Work to be completed:
Check each statement below against the text on polynomials under heat flow. For each one, answer yes if it agrees with that text or no if it doesn't, and quote the deciding words exactly.
1. The monic polynomial has complex coefficients.
2. The heat flow equation can be solved explicitly forwards in time but not backwards.
3. The monthly archive being browsed is for October 2017.

Excerpted text:
·····
You are currently browsing the monthly archive for October 2017.

Let {P(z) = z^n + a_{n-1} z^{n-1} + \dots + a_0} be a monic polynomial of degree {n} with complex coefficients. Then by the fundamental theorem of algebra, we can factor {P} as

\displaystyle  P(z) = (z-z_1) \dots (z-z_n) \ \ \ \ \ (1)

for some complex zeroes {z_1,\dots,z_n} (possibly with repetition).

Now suppose we evolve {P} with respect to time by heat flow, creating a function {P(t,z)} of two variables with given initial data {P(0,z) = P(z)} for which

\displaystyle  \partial_t P(t,z) = \partial_{zz} P(t,z). \ \ \ \ \ (2)

On the space of polynomials of degree at most {n}, the operator {\partial_{zz}} is nilpotent, and one can solve this equation explicitly both forwards and backwards in time by the Taylor series

\displaystyle  P(t,z) = \sum_{n=0}^\infty \frac{t^n}{n!} \partial_z^{2n} P(0,z).

For instance, if one starts with a quadratic {P(0,z) = z^2 + bz + c}, then the polynomial evolves by the formula

\displaystyle  P(t,z) = z^2 + bz + (c+2t).
·····
Exercise data:
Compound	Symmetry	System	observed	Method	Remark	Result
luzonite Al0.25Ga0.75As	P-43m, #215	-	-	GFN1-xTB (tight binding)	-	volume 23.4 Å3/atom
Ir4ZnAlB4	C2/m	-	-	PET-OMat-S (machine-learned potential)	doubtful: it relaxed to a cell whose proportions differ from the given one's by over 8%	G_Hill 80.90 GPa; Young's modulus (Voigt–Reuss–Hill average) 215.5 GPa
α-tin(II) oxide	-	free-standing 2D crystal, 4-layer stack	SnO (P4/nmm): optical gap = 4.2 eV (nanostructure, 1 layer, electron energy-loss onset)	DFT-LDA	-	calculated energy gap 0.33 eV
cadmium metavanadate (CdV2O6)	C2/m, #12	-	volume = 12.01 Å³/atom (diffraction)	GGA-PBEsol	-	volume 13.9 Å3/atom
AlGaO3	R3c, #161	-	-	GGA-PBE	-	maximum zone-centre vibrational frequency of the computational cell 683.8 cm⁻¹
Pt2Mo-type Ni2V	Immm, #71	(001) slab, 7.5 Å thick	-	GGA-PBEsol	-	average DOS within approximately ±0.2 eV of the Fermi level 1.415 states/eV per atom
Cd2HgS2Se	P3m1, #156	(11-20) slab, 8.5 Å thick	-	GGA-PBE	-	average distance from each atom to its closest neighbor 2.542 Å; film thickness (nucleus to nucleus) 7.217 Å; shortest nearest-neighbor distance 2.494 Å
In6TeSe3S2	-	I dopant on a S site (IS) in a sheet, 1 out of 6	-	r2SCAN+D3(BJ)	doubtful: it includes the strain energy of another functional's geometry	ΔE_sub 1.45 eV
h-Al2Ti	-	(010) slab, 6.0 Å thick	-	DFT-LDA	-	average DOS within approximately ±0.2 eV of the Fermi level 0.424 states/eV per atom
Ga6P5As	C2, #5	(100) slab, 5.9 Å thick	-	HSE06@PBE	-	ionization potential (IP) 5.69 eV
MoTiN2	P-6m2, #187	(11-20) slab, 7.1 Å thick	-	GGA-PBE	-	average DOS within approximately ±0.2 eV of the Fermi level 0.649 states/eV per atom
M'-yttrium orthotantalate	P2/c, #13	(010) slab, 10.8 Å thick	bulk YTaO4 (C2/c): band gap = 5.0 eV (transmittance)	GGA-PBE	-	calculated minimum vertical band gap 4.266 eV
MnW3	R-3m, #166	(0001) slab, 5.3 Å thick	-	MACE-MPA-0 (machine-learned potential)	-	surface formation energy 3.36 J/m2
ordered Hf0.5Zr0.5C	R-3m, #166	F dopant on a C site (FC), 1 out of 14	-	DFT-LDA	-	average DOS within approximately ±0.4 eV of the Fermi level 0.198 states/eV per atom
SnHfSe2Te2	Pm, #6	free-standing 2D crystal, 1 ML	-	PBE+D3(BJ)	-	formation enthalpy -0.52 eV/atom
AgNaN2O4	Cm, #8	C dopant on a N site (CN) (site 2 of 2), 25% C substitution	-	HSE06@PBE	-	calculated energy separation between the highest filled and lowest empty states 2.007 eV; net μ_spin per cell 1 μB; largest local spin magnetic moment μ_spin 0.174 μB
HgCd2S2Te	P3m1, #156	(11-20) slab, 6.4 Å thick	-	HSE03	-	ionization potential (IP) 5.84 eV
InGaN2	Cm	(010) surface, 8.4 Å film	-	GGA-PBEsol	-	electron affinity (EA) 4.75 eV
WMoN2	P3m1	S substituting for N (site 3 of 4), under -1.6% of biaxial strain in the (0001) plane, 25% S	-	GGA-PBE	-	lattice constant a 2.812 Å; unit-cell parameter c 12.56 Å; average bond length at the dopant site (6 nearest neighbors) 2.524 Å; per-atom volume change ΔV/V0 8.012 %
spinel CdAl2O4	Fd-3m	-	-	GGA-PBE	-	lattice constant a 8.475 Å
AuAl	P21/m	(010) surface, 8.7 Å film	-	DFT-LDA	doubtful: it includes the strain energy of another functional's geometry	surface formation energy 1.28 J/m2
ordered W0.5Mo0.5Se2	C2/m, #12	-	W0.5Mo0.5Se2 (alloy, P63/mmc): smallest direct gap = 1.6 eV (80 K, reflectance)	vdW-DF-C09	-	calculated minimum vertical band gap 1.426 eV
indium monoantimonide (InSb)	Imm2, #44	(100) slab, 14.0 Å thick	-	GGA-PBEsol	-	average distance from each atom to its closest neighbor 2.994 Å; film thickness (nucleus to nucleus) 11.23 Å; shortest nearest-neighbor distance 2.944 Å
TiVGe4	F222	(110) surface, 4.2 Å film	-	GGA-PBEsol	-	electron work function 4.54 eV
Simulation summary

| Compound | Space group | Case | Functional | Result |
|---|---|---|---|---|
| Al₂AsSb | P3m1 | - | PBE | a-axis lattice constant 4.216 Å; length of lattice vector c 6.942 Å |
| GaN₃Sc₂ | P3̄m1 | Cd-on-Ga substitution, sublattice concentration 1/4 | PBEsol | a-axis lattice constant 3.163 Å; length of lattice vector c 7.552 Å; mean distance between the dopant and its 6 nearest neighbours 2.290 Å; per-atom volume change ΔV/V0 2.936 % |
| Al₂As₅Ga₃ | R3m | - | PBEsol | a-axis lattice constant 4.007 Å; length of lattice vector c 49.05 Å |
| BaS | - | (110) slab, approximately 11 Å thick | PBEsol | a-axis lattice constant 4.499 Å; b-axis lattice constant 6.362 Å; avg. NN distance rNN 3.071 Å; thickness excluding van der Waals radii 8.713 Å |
·····
Solution below:
1. Yes: "a monic polynomial of degree {n} with complex coefficients"
2. No: "one can solve this equation explicitly both forwards and backwards in time"
3. Yes: "the monthly archive for October 2017"